The minority judgment of Cameron and Froneman was in agreement with Theron’s judgment that the delay in bringing the review proceedings by BCM was unreasonable. They essentially diverged on the principle that a Court can never uphold an agreement, which is invalid. They held that when determining the unreasonableness of the delay and exercising its discretion whether to allow consideration of the review, the Court must balance the seriousness of the possible illegality with the extent and unreasonableness of the delay.

In the circumstances of this case, Cameron and Froneman J held that the delay was sufficiently more inexcusable than the possible illegality was egregious, and that the balance tipped against the Court’s intervention [2].

Cameron and Froneman noted:

“A Court should be vigilant in ensuring that the State self-review is not brought by State officials with a personal interest in evading the consequences of their prior decisions. It should scrutinise the conduct of the public body and it can and explaining that conduct to ensure, in the public interest, open, responsive and accountable Government. Where there is a glaring arbitrariness and opportunism – that is, where the Government actor’s efforts to correct the suspected unlawful decisions serve the antitheses of the Rule of law – the interest of justice weigh against giving a free pass by overlooking an unreasonable delay”.[3]

They went on to conclude:

“The Municipality’s hands are thoroughly smudged and grimy. It wanted the High Court and this Court to uphold its defence to a private actor’s claim for monies due on the premise that the claim sprang from an unlawful contract.
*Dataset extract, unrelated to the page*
First-principles data

hexagonal NiLaP in No. 194 was studied in DFT (r2SCAN), where its field gradient Vzz (La) equals -6.88 ×10²¹ V/m², its field gradient's asymmetry (La) equals 0.00, its quadrupole coupling size (La) equals 34.3 MHz, its highest NQR line (La) equals 7.34 MHz, its field gradient Vzz (Ni) equals 8.19 ×10²¹ V/m² and its field gradient's asymmetry (Ni) equals 0.00. Within r2SCAN+rVV10, monoclinic AcLa2K3S6 in No. 12 is found to have a field gradient Vzz (La) of 5.28 ×10²¹ V/m², a field gradient's asymmetry (La) of 0.02, a quadrupole coupling size (La) of 26.3 MHz, a highest NQR line (La) of 5.64 MHz, a field gradient Vzz (Ac) of 16.3 ×10²¹ V/m² and a field gradient's asymmetry (Ac) of 0.03. Within DFT (r2SCAN), rhombohedral TlBe2BO3F2 in No. 155 is found to have a field gradient Vzz (Tl) of 7.05 ×10²¹ V/m², a field gradient's asymmetry (Tl) of 0.00, a field gradient Vzz (Be) of -0.125 ×10²¹ V/m², a field gradient's asymmetry (Be) of 0.00, a quadrupole coupling size (Be) of 0.160 MHz and a highest NQR line (Be) of 0.080 MHz. triclinic Sn2ScTlBr8 in No. 2 was studied in r2SCAN+rVV10, where its field gradient Vzz (Sn) equals -11.6 ×10²¹ V/m² and its field gradient's asymmetry (Sn) equals 0.47. orthorhombic PbKPS4 in No. 62 was studied in r2SCAN+rVV10, where its field gradient Vzz (P) equals 0.88 ×10²¹ V/m² and its field gradient's asymmetry (P) equals 0.40. triclinic C3H12CuN2O9S in No. 2 was studied in r2SCAN+rVV10, where its field gradient Vzz (S) equals -1.10 ×10²¹ V/m², its field gradient's asymmetry (S) equals 0.77, its quadrupole coupling size (S) equals 1.84 MHz and its highest NQR line (S) equals 1.01 MHz. Within r2SCAN+rVV10, monoclinic Au4GeBi5 in No. 12 is found to have a field gradient Vzz (Ge) of 8.73 ×10²¹ V/m², a field gradient's asymmetry (Ge) of 0.12, a quadrupole coupling size (Ge) of 41.4 MHz and a highest NQR line (Ge) of 6.89 MHz. rhombohedral Al7Ni2Ca3 in No. 166 was studied in DFT (r2SCAN), where its field gradient Vzz (Ni) equals 0.73 ×10²¹ V/m², its field gradient's asymmetry (Ni) equals 0.00, its quadrupole coupling size (Ni) equals 2.87 MHz and its highest NQR line (Ni) equals 1.43 MHz. Within r2SCAN+rVV10, monoclinic SnLiN in No. 12 is found to have a field gradient Vzz (Li) of 0.15 ×10²¹ V/m², a field gradient's asymmetry (Li) of 0.35, a quadrupole coupling size (Li) of 0.147 MHz, a highest NQR line (Li) of 0.075 MHz, a field gradient Vzz (Sn) of -23.4 ×10²¹ V/m² and a field gradient's asymmetry (Sn) of 0.38. Within DFT (r2SCAN), Mg3Cu2Zn7 in R-3m is found to have a field gradient Vzz (Cu) of -1.76 ×10²¹ V/m², a field gradient's asymmetry (Cu) of 0.00, a quadrupole coupling size (Cu) of 9.34 MHz and a highest NQR line (Cu) of 4.67 MHz. Within DFT (r2SCAN), orthorhombic Au5Pd6Ca in No. 71 is found to have a field gradient Vzz (Ca) of 1.20 ×10²¹ V/m², a field gradient's asymmetry (Ca) of 0.54, a quadrupole coupling size (Ca) of 1.18 MHz and a highest NQR line (Ca) of 0.245 MHz. tetragonal MnY2O2Se2 in No. 115 was studied in DFT (r2SCAN), where its field gradient Vzz (Se) equals 8.32 ×10²¹ V/m² and its field gradient's asymmetry (Se) equals 0.71. monoclinic Cu2NiLa8 in No. 12 was studied in DFT (r2SCAN), where its field gradient Vzz (Ni) equals 1.93 ×10²¹ V/m², its field gradient's asymmetry (Ni) equals 0.87, its quadrupole coupling size (Ni) equals 7.55 MHz, its highest NQR line (Ni) equals 4.23 MHz, its field gradient Vzz (Cu) equals -2.40 ×10²¹ V/m² and its field gradient's asymmetry (Cu) equals 0.38. Within DFT (r2SCAN), Sc4RuGa3 in P4/mmm is found to have a field gradient Vzz (Ru) of 3.88 ×10²¹ V/m², a field gradient's asymmetry (Ru) of 0.00, a quadrupole coupling size (Ru) of 43.2 MHz and a highest NQR line (Ru) of 12.9 MHz. Within r2SCAN+rVV10, monoclinic K2Ge3Te5 in No. 12 is found to have a field gradient Vzz (K) of -0.84 ×10²¹ V/m², a field gradient's asymmetry (K) of 0.73, a quadrupole coupling size (K) of 1.23 MHz and a highest NQR line (K) of 0.667 MHz. orthorhombic CaCo2O10P2 in No. 70 was studied in r2SCAN+U, where its field gradient Vzz (Ca) equals -3.83 ×10²¹ V/m², its field gradient's asymmetry (Ca) equals 0.67, its quadrupole coupling size (Ca) equals 3.78 MHz, its highest NQR line (Ca) equals 0.771 MHz, its field gradient Vzz (Co) equals -12.9 ×10²¹ V/m² and its field gradient's asymmetry (Co) equals 0.85. Within DFT (r2SCAN), monoclinic Sn3ZnSr2 in No. 8 is found to have a field gradient Vzz (Zn) of 6.65 ×10²¹ V/m², a field gradient's asymmetry (Zn) of 0.19, a quadrupole coupling size (Zn) of 19.6 MHz and a highest NQR line (Zn) of 5.85 MHz. Within DFT (r2SCAN), Y3Fe8Ni in R-3m is found to have a field gradient Vzz (Ni) of -2.38 ×10²¹ V/m², a field gradient's asymmetry (Ni) of 0.00, a quadrupole coupling size (Ni) of 9.34 MHz and a highest NQR line (Ni) of 4.67 MHz. trigonal ZnAu10Mg6 in No. 162 was studied in DFT (r2SCAN), where its field gradient Vzz (Mg) equals 0.90 ×10²¹ V/m², its field gradient's asymmetry (Mg) equals 0.33, its quadrupole coupling size (Mg) equals 4.31 MHz and its highest NQR line (Mg) equals 1.27 MHz. monoclinic ordered VSe1.5S0.5 in No. 6 was studied in r2SCAN+rVV10, where its field gradient Vzz (S) equals -2.18 ×10²¹ V/m², its field gradient's asymmetry (S) equals 0.09, its quadrupole coupling size (S) equals 3.65 MHz and its highest NQR line (S) equals 1.83 MHz. tetragonal GaRh2Nb2Sb in No. 122 was studied in DFT (r2SCAN), where its field gradient Vzz (Ga) equals -0.98 ×10²¹ V/m², its field gradient's asymmetry (Ga) equals 0.00, its quadrupole coupling size (Ga) equals 4.06 MHz, its highest NQR line (Ga) equals 2.03 MHz, its field gradient Vzz (Sb) equals 1.72 ×10²¹ V/m² and its field gradient's asymmetry (Sb) equals 0.00. CaCo2SiC in Cmcm was studied in DFT (r2SCAN), where its field gradient Vzz (Ca) equals -1.34 ×10²¹ V/m², its field gradient's asymmetry (Ca) equals 0.23, its quadrupole coupling size (Ca) equals 1.32 MHz, its highest NQR line (Ca) equals 0.281 MHz, its field gradient Vzz (Co) equals 5.97 ×10²¹ V/m² and its field gradient's asymmetry (Co) equals 0.56. monoclinic MnBe2SrF8 in No. 12 was studied in r2SCAN+U, where its field gradient Vzz (Sr) equals -9.07 ×10²¹ V/m², its field gradient's asymmetry (Sr) equals 0.25, its quadrupole coupling size (Sr) equals 66.9 MHz, its highest NQR line (Sr) equals 11.1 MHz, its field gradient Vzz (Be) equals -0.153 ×10²¹ V/m² and its field gradient's asymmetry (Be) equals 0.18. Within DFT (r2SCAN), orthorhombic Ni2GeTe in No. 59 is found to have a field gradient Vzz (Ni) of -2.10 ×10²¹ V/m², a field gradient's asymmetry (Ni) of 0.75, a quadrupole coupling size (Ni) of 8.21 MHz, a highest NQR line (Ni) of 4.48 MHz, a field gradient Vzz (Ge) of 5.39 ×10²¹ V/m² and a field gradient's asymmetry (Ge) of 0.85.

Yet it did not tell the Court what it knew or knows now, or ought to have known, about precisely that unlawfulness…. For the Municipality to seek to invoke judicial sanction for unexplained shenanigans while shielding persons from the duty to testify was to treat the duty of full explanation this Court propounded in Khumalo, Kirland and Tasima with near insolence”. [4]

Whilst the net effect is broadly similar, the jurisprudential divide between these differing stances is significant and may yet spell the stage of further debates along similar lines in instances, where even more egregious delays, misconduct and lack of bona fides on the part of an applicant organ of state seeking to set aside its own decision may yet form the subject matter of scrutiny in our Courts.

Whilst it is at odds with the Constitution that you can declare that which is dead and never lived (i.e. invalid) to be alive (i.e. valid), it is entirely reasonable to suppose that the only just and equitable relief, which can rightly flow from an invalid agreement would be the granting of the contractual remedy that would otherwise be precluded by the declaration of its validity – the court will yet come upon such a conundrum – Froneman and Cameron portended it and have thus left the door open on the debate.

[1] See para 63 of this judgment which in turn quotes the second judgment of Gijima at 150.

[2] Paragraph 148 (second judgment)

[3] Paragraph 140

[4] Paragraph 145 (second judgment) – a reference to three other seminal judgments relating to judicial review and administrative law.